> **Work instructions**: From the text on life goals in Russia, list everything given in parentheses right after "Mere lifestyle reproduction".

Researchers also categorized goals that they classified as a ‘cry from the heart’. One example: ‘to at least once in my life go to a beach for vacation.’

In the mixed goal category, the percentage of respondents who have children is higher than those in the other two categories.

According to the researchers, the more educated and higher paid one is, the more likely she or he is to have a goal. Age and satisfaction with what one has already achieved, on the other hand, were associated with less desire to improve one’s well-being.

In Russia, the researchers concluded, there is ‘a high degree of detachment from long-term goal-setting.’ On the one hand, this stems from natural (i.e., age) divisions of the population. On the other hand, the group of respondents who indicated no life goals included people are in their prime years for social activity. This shows that the hidden ‘resource of modernization’ in society is being underused. Mere lifestyle reproduction (work, family, leisure) without any socially meaningful life goals does not lead to marked progress. In addition, society’s development hinders a predominance of utilitarian goals, which reflects objective and unresolved social and domestic problems.

In sum, the study authors conclude that contemporary Russian society is undergoing a dangerous turn by which a new balance between purely utilitarian and idealistic social interests has taken hold while a significant portion of society is completely excluded from the goal-setting process.

‘If we do not reverse this trend towards strictly utilitarian goals, then, in the near future, this will hinder our society’s ability to create values that would attract global interest, thereby leaving us merely in the shadow of global development,’ says Vladimir Karacharovskiy. ‘Society itself, meanwhile, will resolve neither its cultural nor its economic problems.’

The problem can be solved by the highly popular ‘mixed goals’ that combine pragmatic calculation with idealistic aspiration. Development in this direction will allow society to combine ‘the creation of new cultural values and ideals with the capitalization of their own achievements.’


* The study was conducted with the support of the Russian National Science Foundation (Project No. 16-18-10270)

> **Data below**:
faces, and can be many times the measured ones, above all on diamond, SiC and nitrides.", "warnings": ["Nothing tests how far the two crystals would react in time, or whether this interface could be grown. Other faces, endings or oxygen contents can give very different values."], "substrate": {"formula": "HfSiO4", "space_group": "I4_1/amd", "lattice_lengths_A": [6.557, 6.557, 5.963], "face": "(100)", "cells_in_the_ending": 1, "outer_planes_before_relaxing": "O₂, Hf₂Si₂O₄ at 1.2 Å, O₂ at 2.4 Å", "on_the_relaxed_bare_face": "each element's outermost atom lies at a depth of 0.0 Å for O, 1.1 Å for Si and 1.2 Å for Hf", "hse06_gap_eV": 7.29, "r2scan_rvv10_gap_without_spin_orbit_coupling_eV": 6.06, "spin_orbit_coupling_included": true, "bare_ionisation_energy_eV": 9.15, "bare_electron_affinity_eV": 1.86}, "film": {"formula": "Ir2P", "space_group": "Fm-3m", "lattice_lengths_A": [5.531, 5.531, 5.531], "face": "(111)", "cells_in_the_ending": 1, "outer_planes_before_relaxing": "Ir, P at 0.8 Å, Ir at 1.6 Å", "on_the_relaxed_bare_face": "each element's outermost atom lies at a depth of 0.0 Å for Ir and 0.7 Å for P", "note": "The lattice lengths are the unstrained crystal's, and the bare levels the strained film's.", "bare_work_function_eV": 5.02}, "fit": "6 cells of Ir₂P(111) on 2 of HfSiO₄(100), with [1-21] along [010], in 78.2 Å² and 216 atoms; the film is strained by +1.6% and −3.2% in the plane and +1.4% along its normal", "values": {"electron_barrier_eV": 3.28, "hole_barrier_eV": 4.01, "work_of_separation_J_per_m2": 1.12, "shortest_distance_across_A": 2.07, "interface_dipole_eV": -0.12}, "standard_errors": {}, "definitions": {"electron_barrier_eV": "The substrate's conduction edge less the Fermi level.", "hole_barrier_eV": "The Fermi level less the substrate's valence edge.", "work_of_separation_J_per_m2": "The energy to part the interface into two relaxed slabs, with the film still strained.", "shortest_distance_across_A": "The shortest distance between an atom of the substrate and one of the film.", "interface_dipole_eV": "How far joining raises the film's levels against the substrate's, from where a common vacuum level puts them."}, "search": ["the learned potential PET-MAD, with D3's dispersion, relaxed 32 placings, and has a work of separation of 1.01 J/m² for this one", "HfSiO₄ ends, before relaxing and in one cell of its face, in O₂, Hf₂Si₂O₄ at 1.2 Å, O₂ at 2.4 Å", "Ir₂P ends, before relaxing and in one cell of its face, in Ir, P at 0.8 Å, Ir at 1.6 Å"], "other_endings": [], "bonding": "shortest distance across 2.07 Å (Ir–O, the film's atom first); contacts within 1.17 times their covalent radii and 0.7 Å of both atoms' shortest: Ir–O 5.1 per nm² at 2.07–2.27 Å, Ir–Hf 2.6 per nm² at 3.12 Å", "structure": {"cell_A": [[0.0, 6.557, 0.0], [-11.925, 0.0, 0.0], [0.0, 0.0, 46.08]], "symbols": "O O Hf Hf Si Si O O O O O O O O Hf Hf Si Si O O O O O O O O Hf Hf Si Si O O O O O O O O Hf Hf Si Si O O O O O O O O Hf Hf Si Si O O O O O O O O Hf Hf Si Si O O O O O O O O Hf Hf Si Si O O O O O O O O Hf Hf Si Si O O O O O O O O Hf Hf Si Si O O O O O O O O Hf Hf Si Si O O O O O O O O Hf Hf Si Si O O O O O O O O Hf Hf Si Si O O O O O O Ir P Ir Ir P Ir Ir P Ir Ir P Ir Ir P Ir Ir P Ir Ir P Ir Ir P Ir Ir P Ir Ir P Ir Ir P Ir Ir P Ir Ir P Ir Ir P Ir Ir P Ir Ir P Ir Ir P Ir Ir P Ir Ir P Ir Ir P Ir Ir P Ir Ir P Ir Ir P Ir Ir P Ir", "substrate_atoms": 144, "positions_from_the_learned_potential_A": [[-1.24, 3.28, 7.13], [-0.25, 0.0, 7.13], [-4.54, 6.56, 8.36], [-2.91, 3.28, 8.36], [-6.0, 3.28, 8.19], [-1.46, 6.55, 8.19], [-4.85, 2.09, 8.18], [-2.6, 1.18, 8.18], [-4.85, 4.46, 8.18], [-2.6, 5.37, 8.18], [-0.48, 6.56, 9.53], [-1.02, 3.28, 9.53], [-4.08, 6.56, 10.38], [-3.38, 3.28, 10.38], [-1.47, 3.28, 11.59], [-5.98, 6.56, 11.59], [-2.99, 6.56, 11.59], [-4.46, 3.28, 11.59], [-1.92, 5.34, 11.6], [-5.53, 4.49, 11.6], [-1.92, 1.21, 11.6], [-5.54, 2.06, 11.6], [-3.4, 3.28, 12.81], [-4.06, 6.56, 12.81], [-1.08, 3.28, 13.66], [-0.41, 6.56, 13.66], [-4.47, 6.56, 14.87], [-2.98, 3.28, 14.87], [-5.96, 3.28, 14.87], [-1.49, 6.56, 14.87], [-4.89, 2.07, 14.87], [-2.57, 1.21, 14.87], [-4.89, 4.49, 14.87], [-2.57, 5.34, 14.87], [-0.41, 0.0, 16.09], [-1.08, 3.28, 16.09], [-4.06, 6.56, 16.94], [-3.4, 3.28, 16.94], [-1.49, 3.28, 18.15], [-5.96, 6.56, 18.15], [-2.98, 6.56, 18.15], [-4.47, 3.28, 18.15], [-1.9, 5.34, 18.15], [-5.55, 4.49, 18.15], [-1.9, 1.21, 18.15], [-5.55, 2.07, 18.15], [-3.4, 3.28, 19.37], [-4.06, 6.56, 19.37], [-1.08, 3.28, 20.22], [-0.41, 6.56, 20.22], [-4.46, 0.0, 21.39], [-2.99, 3.28, 21.39], [-5.97, 3.28, 21.44], [-1.48, 0.0, 21.44], [-4.9, 2.07, 21.43], [-2.55, 1.21, 21.43], [-4.9, 4.49, 21.43], [-2.55, 5.34, 21.43], [-0.42, 0.01, 22.68], [-1.08, 3.28, 22.64], [-4.03, 0.0, 23.45], [-3.42, 3.28, 23.46], [-1.52, 3.28, 24.64], [-5.93, 0.0, 24.62], [-2.98, 0.0, 24.69], [-4.48, 3.28, 24.69], [-1.9, 5.35, 24.72], [-5.56, 4.48, 24.74], [-1.9, 1.21, 24.74], [-5.56, 2.07, 24.72], [-3.33, 3.27, 25.81], [-4.14, 6.55, 25.8], [-7.2, 3.28, 7.13], [-6.21, 0.0, 7.13], [-10.51, 6.56, 8.36], [-8.87, 3.28, 8.36], [-0.04, 3.28, 8.19], [-7.42, 6.55, 8.19], [-10.82, 2.09, 8.18], [-8.56, 1.18, 8.18], [-10.82, 4.46, 8.18], [-8.56, 5.37, 8.18], [-6.44, 6.56, 9.53], [-6.98, 3.28, 9.53], [-10.04, 6.56, 10.38], [-9.34, 3.28, 10.38], [-7.43, 3.28, 11.59], [-0.02, 6.56, 11.59], [-8.95, 6.56, 11.59], [-10.43, 3.28, 11.59], [-7.88, 5.34, 11.6], [-11.5, 4.49, 11.6], [-7.88, 1.21, 11.6], [-11.5, 2.06, 11.6], [-9.36, 3.28, 12.81], [-10.02, 6.56, 12.81], [-7.04, 3.28, 13.66], [-6.38, 6.56, 13.66], [-10.43, 6.56, 14.87], [-8.94, 3.28, 14.87], [-11.92, 3.28, 14.87], [-7.45, 6.56, 14.87], [-10.85, 2.07, 14.87], [-8.53, 1.21, 14.87], [-10.85, 4.49, 14.87], [-8.53, 5.34, 14.87], [-6.38, 0.0, 16.09], [-7.04, 3.28, 16.09], [-10.02, 6.56, 16.94], [-9.36, 3.28, 16.94], [-7.45, 3.28, 18.15], [-11.92, 6.56, 18.15], [-8.94, 6.56, 18.15], [-10.43, 3.28, 18.15], [-7.87, 5.34, 18.15], [-11.51, 4.49, 18.15], [-7.87, 1.21, 18.15], [-11.51, 2.07, 18.15], [-9.36, 3.28, 19.37], [-10.02, 6.56, 19.37], [-7.04, 3.28, 20.22], [-6.38, 6.56, 20.22], [-10.43, 0.0, 21.42], [-8.95, 3.28, 21.42], [-11.92, 3.28, 21.42], [-7.46, 6.56, 21.41], [-10.85, 2.07, 21.44], [-8.52, 1.21, 21.45], [-10.85, 4.49, 21.45], [-8.53, 5.34, 21.44], [-6.38, 6.55, 22.63], [-7.04, 3.29, 22.68], [-10.02, 6.55, 23.53], [-9.37, 3.27, 23.52], [-7.46, 3.28, 24.76], [-11.91, 0.0, 24.77], [-8.92, 0.01, 24.73], [-10.45, 3.28, 24.73], [-7.83, 5.36, 24.75], [-11.55, 4.48, 24.74], [-7.82, 1.21, 24.74], [-11.55, 2.08, 24.77], [-9.39, 3.32, 25.94], [-9.97, 0.04, 25.95], [-10.65, 0.78, 38.95], [-2.7, 5.14, 38.28], [-0.72, 6.26, 37.36], [-2.71, 5.23, 35.81], [-0.72, 6.34, 34.97], [-10.66, 0.88, 34.17], [-0.73, 6.39, 32.57], [-10.68, 0.97, 31.78], [-2.7, 5.36, 30.89], [-10.69, 1.07, 29.37], [-10.67, 5.4, 28.58], [-0.71, 6.43, 27.8], [-2.7, 0.78, 38.95], [-6.68, 5.14, 38.28], [-4.69, 6.26, 37.36], [-6.68, 5.23, 35.81], [-4.69, 6.34, 34.97], [-2.71, 0.88, 34.17], [-4.68, 6.43, 32.55], [-2.7, 0.97, 31.75], [-6.67, 5.3, 30.98], [-2.69, 1.09, 29.3], [-2.74, 5.46, 28.51], [-4.83, 0.03, 27.72], [-0.72, 4.05, 38.95], [-4.69, 1.86, 38.28], [-2.7, 2.98, 37.36], [-4.69, 1.96, 35.81], [-2.71, 3.06, 34.97], [-0.72, 4.16, 34.17], [-2.72, 3.15, 32.55], [-0.72, 4.22, 31.75], [-4.7, 2.08, 30.9], [-0.67, 4.2, 29.4], [-0.66, 2.11, 28.3], [-2.55, 3.32, 27.71], [-6.68, 0.78, 38.95], [-10.65, 5.14, 38.28], [-8.67, 6.26, 37.36], [-10.66, 5.23, 35.81], [-8.67, 6.34, 34.97], [-6.68, 0.88, 34.17], [-8.67, 6.43, 32.57], [-6.68, 0.94, 31.75], [-10.63, 5.35, 30.95], [-6.74, 0.91, 29.39], [-6.74, 5.39, 28.26], [-8.73, 6.54, 27.73], [-4.69, 4.05, 38.95], [-8.67, 1.86, 38.28], [-6.68, 2.98, 37.36], [-8.67, 1.96, 35.81], [-6.68, 3.06, 34.97], [-4.69, 4.16, 34.17], [-6.68, 3.11, 32.57], [-4.7, 4.25, 31.74], [-8.69, 2.07, 30.95], [-4.72, 4.36, 29.3], [-4.67, 2.18, 28.52], [-6.7, 3.15, 27.8], [-8.67, 4.05, 38.95], [-0.72, 1.86, 38.28], [-10.65, 2.98, 37.36], [-0.72, 1.96, 35.81], [-10.66, 3.06, 34.97], [-8.67, 4.16, 34.17], [-10.66, 3.15, 32.57], [-8.64, 4.25, 31.78], [-0.73, 2.02, 30.98], [-8.63, 4.35, 29.36], [-8.65, 2.12, 28.57], [-10.6, 3.26, 27.74]], "relaxed_positions_A": [[-1.24, 3.28, 7.13], [-0.25, 0.0, 7.13], [-4.54, 6.56, 8.36], [-2.91, 3.28, 8.36], [-6.0, 3.28, 8.19], [-1.46, 6.55, 8.19], [-4.85, 2.09, 8.18], [-2.6, 1.18, 8.18], [-4.85, 4.46, 8.18], [-2.6, 5.37, 8.18], [-0.48, 6.56, 9.53], [-1.02, 3.28, 9.53], [-4.08, 6.56, 10.38], [-3.38, 3.28, 10.38], [-1.47, 3.28, 11.59], [-5.98, 6.56, 11.59], [-2.99, 6.56, 11.59], [-4.46, 3.28, 11.59], [-1.92, 5.34, 11.6], [-5.53, 4.49, 11.6], [-1.92, 1.21, 11.6], [-5.54, 2.06, 11.6], [-3.4, 3.28, 12.81], [-4.06, 6.56, 12.81], [-1.08, 3.28, 13.66], [-0.41, 6.56, 13.66], [-4.47, 6.56, 14.87], [-2.98, 3.28, 14.87], [-5.96, 3.28, 14.87], [-1.49, 6.56, 14.87], [-4.89, 2.07, 14.87], [-2.57, 1.21, 14.87], [-4.89, 4.49, 14.87], [-2.57, 5.34, 14.87], [-0.41, 0.0, 16.09], [-1.08, 3.28, 16.09], [-4.06, 6.56, 16.94], [-3.4, 3.28, 16.94], [-1.49, 3.28, 18.15], [-5.96, 6.56, 18.15], [-2.98, 6.56, 18.15], [-4.47, 3.28, 18.15], [-1.9, 5.34, 18.15], [-5.55, 4.49, 18.15], [-1.9, 1.21, 18.15], [-5.55, 2.07, 18.15], [-3.4, 3.28, 19.37], [-4.06, 6.56, 19.37], [-1.08, 3.28, 20.22], [-0.41, 6.56, 20.22], [-4.46, -0.0, 21.42], [-2.99, 3.27, 21.42], [-5.97, 3.28, 21.44], [-1.48, -0.0, 21.44], [-4.9, 2.06, 21.43], [-2.56, 1.21, 21.43], [-4.89, 4.49, 21.43], [-2.55, 5.34, 21.43], [-0.41, 0.0, 22.67], [-1.09, 3.26, 22.64], [-4.03, -0.0, 23.47], [-3.42, 3.27, 23.47], [-1.52, 3.26, 24.67], [-5.93, -0.02, 24.67], [-2.97, -0.02, 24.71], [-4.47, 3.26, 24.72], [-1.89, 5.33, 24.7], [-5.57, 4.46, 24.76], [-1.88, 1.18, 24.76], [-5.56, 2.05, 24.7], [-3.32, 3.21, 25.83], [-4.13, 6.49, 25.83], [-7.2, 3.28, 7.13], [-6.21, 0.0, 7.13], [-10.51, 6.56, 8.36], [-8.87, 3.28, 8.36], [-0.04, 3.28, 8.19], [-7.42, 6.55, 8.19], [-10.82, 2.09, 8.18], [-8.56, 1.18, 8.18], [-10.82, 4.46, 8.18], [-8.56, 5.37, 8.18], [-6.44, 6.56, 9.53], [-6.98, 3.28, 9.53], [-10.04, 6.56, 10.38], [-9.34, 3.28, 10.38], [-7.43, 3.28, 11.59], [-0.02, 6.56, 11.59], [-8.95, 6.56, 11.59], [-10.43, 3.28, 11.59], [-7.88, 5.34, 11.6], [-11.5, 4.49, 11.6], [-7.88, 1.21, 11.6], [-11.5, 2.06, 11.6], [-9.36, 3.28, 12.81], [-10.02, 6.56, 12.81], [-7.04, 3.28, 13.66], [-6.38, 6.56, 13.66], [-10.43, 6.56, 14.87], [-8.94, 3.28, 14.87], [-11.92, 3.28, 14.87], [-7.45, 6.56, 14.87], [-10.85, 2.07, 14.87], [-8.53, 1.21, 14.87], [-10.85, 4.49, 14.87], [-8.53, 5.34, 14.87], [-6.38, 0.0, 16.09], [-7.04, 3.28, 16.09], [-10.02, 6.56, 16.94], [-9.36, 3.28, 16.94], [-7.45, 3.28, 18.15], [-11.92, 6.56, 18.15], [-8.94, 6.56, 18.15], [-10.43, 3.28, 18.15], [-7.87, 5.34, 18.15], [-11.51, 4.49, 18.15], [-7.87, 1.21, 18.15], [-11.51, 2.07, 18.15], [-9.36, 3.28, 19.37], [-10.02, 6.56, 19.37], [-7.04, 3.28, 20.22], [-6.38, 6.56, 20.22], [-10.43, -0.0, 21.44], [-8.94, 3.27, 21.44], [-11.93, 3.27, 21.43], [-7.45, 6.55, 21.43], [-10.85, 2.06, 21.44], [-8.52, 1.21, 21.44], [-10.85, 4.49, 21.44], [-8.53, 5.34, 21.44], [-6.36, 6.54, 22.64], [-7.04, 3.28, 22.67], [-10.01, 6.54, 23.51], [-9.36, 3.26, 23.51], [-7.47, 3.26, 24.77], [-11.9, -0.02,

> **Exercise result**:
- work
- family
- leisure